> Will this bog down the system
No, not on any modern CPU. On an AMD Athlon II X2 245 (3 GHz), with
six 1.5TB disks in RAID6, it bounces beween 3%-7% CPU usage when doing a
5GB dd copy from /dev/zero to disk. But that's an I/O flood that
exceeds all caches, not standard usage. In everyday desktop use, you'll
never notice the software RAID. On my systems, I also add Linux's
full-disk encryption, which adds another 3%-8% CPU overhead. The power
of the CPU far outstrips the I/O capabilities of hard drive.
The one drawback is that you won't get the awesome parallelization
of I/O that a high-end RAID card would give you. I have a system here
with a low-end PCI SATA controller in it. For a 5GB test file on a
system with 4GB RAM, I see 160MB/s reads and 37MB/s writes. With full
disk encryption I see 105MB/s reads and 33MB/s writes. Those numbers
are about the same you got from a rack-mount hardware RAID server just
one or two years ago. That's fast enough for a SOHO Samba server, or a
video editing station, or a MythTV box. (It can flood a GigE network.)
To make the point about caches, I can copy a 200MB file and get
1.8GB/s read...
For bigger RAID filesystems, I have just now switched filesystems to
ext4. Some testing I read showed that ext4 can hold its own against
XFS. I shied away from it with the data loss issue last spring, but
that's been fixed and nothing new has shown up over the past couple of
years... I think it's time.
Note, if you're going to put a new OS on your RAID box, the Ubuntu
alternate install CD will let you create a RAID setup at install time.

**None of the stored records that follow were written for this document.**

formula & method & remark & elastic modulus (E) [GPa] \\
\hline
amorphous Ta54Si46 (at.%, ρ = 1.800 g/cm³) & ML-r2SCAN+rVV10 & a learned potential made the glass & 173 \\
amorphous Ge61Te30Co9 oxide & ML-r2SCAN+rVV10 & a learned potential made the glass & 51.0 \\
amorphous (SnO2)0.6(ZnO)0.31(GeO2)0.09 & ML-r2SCAN+rVV10 & a learned potential made the glass & 116 \\
amorphous Al38Nb30Hf23Ta9 oxide & ML-r2SCAN+rVV10 & a learned potential made the glass & 117 \\
amorphous In15Ga13Se72 (at.%) & ML-r2SCAN+rVV10 & a learned potential made the glass & 24.6 \\
amorphous (La2O3)0.312(Nb2O5)0.288(HfO2)0.4 & ML-r2SCAN+rVV10 & a learned potential made the glass & 90 \\
amorphous Fe38Si29B4P29 (at.%) & ML-r2SCAN meta-GGA & a learned potential made the glass; the modulus is about 15% above a fully relaxed glass's & 159 \\
amorphous (Al2O3)0.52(MgO)0.374(Lu2O3)0.106 & ML-r2SCAN+rVV10 & a learned potential made the glass & 135 \\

Surrogate-model predictions for real and hypothetical materials

ML-r2SCAN+U run on Pt2VO6 (#10) (remark: without LO-TO splitting) finished: highest-frequency Γ mode without LO–TO splitting = 737 cm-1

There are walkthrough posted on the web someplace. You need the latest
(9.10) to get the RAID GUI with it.
--Derek
On 01/03/2010 10:13 PM, Ryan Allen wrote:
* Derek Simkowiak <[email protected]> wrote on [01-03-10y 15:35]:
May I ask, why must it be hardware RAID? Linux's software RAID is
usually as fast -- and sometimes faster -- than hardware RAID:
http://www.linux.com/news/hardware/servers/8222-benchmarking-hardware-raid-vs-linux-kernel-software-raid
I've built a handful of 4TB+ software RAID systems, and it works
great. Red Hat and Ubuntu (9.10) both include a nice RAID management
GUI called Palimpsest. Linux's software RAID also has a couple of
advanced features that most hardware cards don't. The best feature: you
can upgrade or migrate your hardware without any dependence on a
particular hardware RAID card. All you need is SATA.
I like this idea, after looking through the management interface of
palimpset. My only experience with software RAID was with a Terastation
1TB a few years back. It was so horribly slow, I got rid of it after 10
days. I don't remember the numbers, but it was borderline worthless.
How does a modern linux kernel running software RAID do with CPU usage?
A good example would be for transcoding video. Its very CPU intensive,
and fairly IO heavy, but in mostly contiguous blocks. Will this bog
down the system to the point that other users won't be able to make
light web requests, or incoming (fairly light) e-mail, will start to
drop due to excessive latency?
Of course all systems are different, I'd just like to know your
experiences.
Thanks,
-- Ryan
My advice would be to turn off the RAID function in your Dell card,
so it treats all the disk as simple SATA drives (sda, sdb, sdc ... sdf),
and then set up software RAID.
--Derek
P.S.> I recently lost data on a top-end hardware RAID system because a
3ware card had a compatibility issue with some hard drives. A few weeks
later both 3ware and the drive Mfr. issued firmware updates to "fix" it.
P.P.S.> I recently had a top-end LSI hardware RAID system fall over due
to an un-acknowledged drive compatibility issue. I had no choice but to
swap out the LSI card for a 3ware card. Did I mention that Linux
software RAID is awesome?
On 01/03/2010 03:11 PM, Ryan Allen wrote:
Hi SSL,
I just purchased 4 new 1TB SATA drives, and attempted to upgrade my
RAID 5 system to 3 TB. however my Dell CERC 6 channel SATA RAID card
will only let me build a RAID volume up to 2 TB.
I couldn't find any firmware upgrades on this horribly supported
el-cheepo raid card. At least its been a solid work horse, with
little problems aside from a horrible UI utility called afacli.
I am looking for a hardware RAID card, PCI-X (100MHz), that has an
fairly easy to use UI that is well supported in Linux. It should
also take advantage of ALL my drive space for an expected volume of a
little under 3TB.
Any suggestions? I would like to not spend $550 on an fancy 3ware
card either. Anything in the $100 range?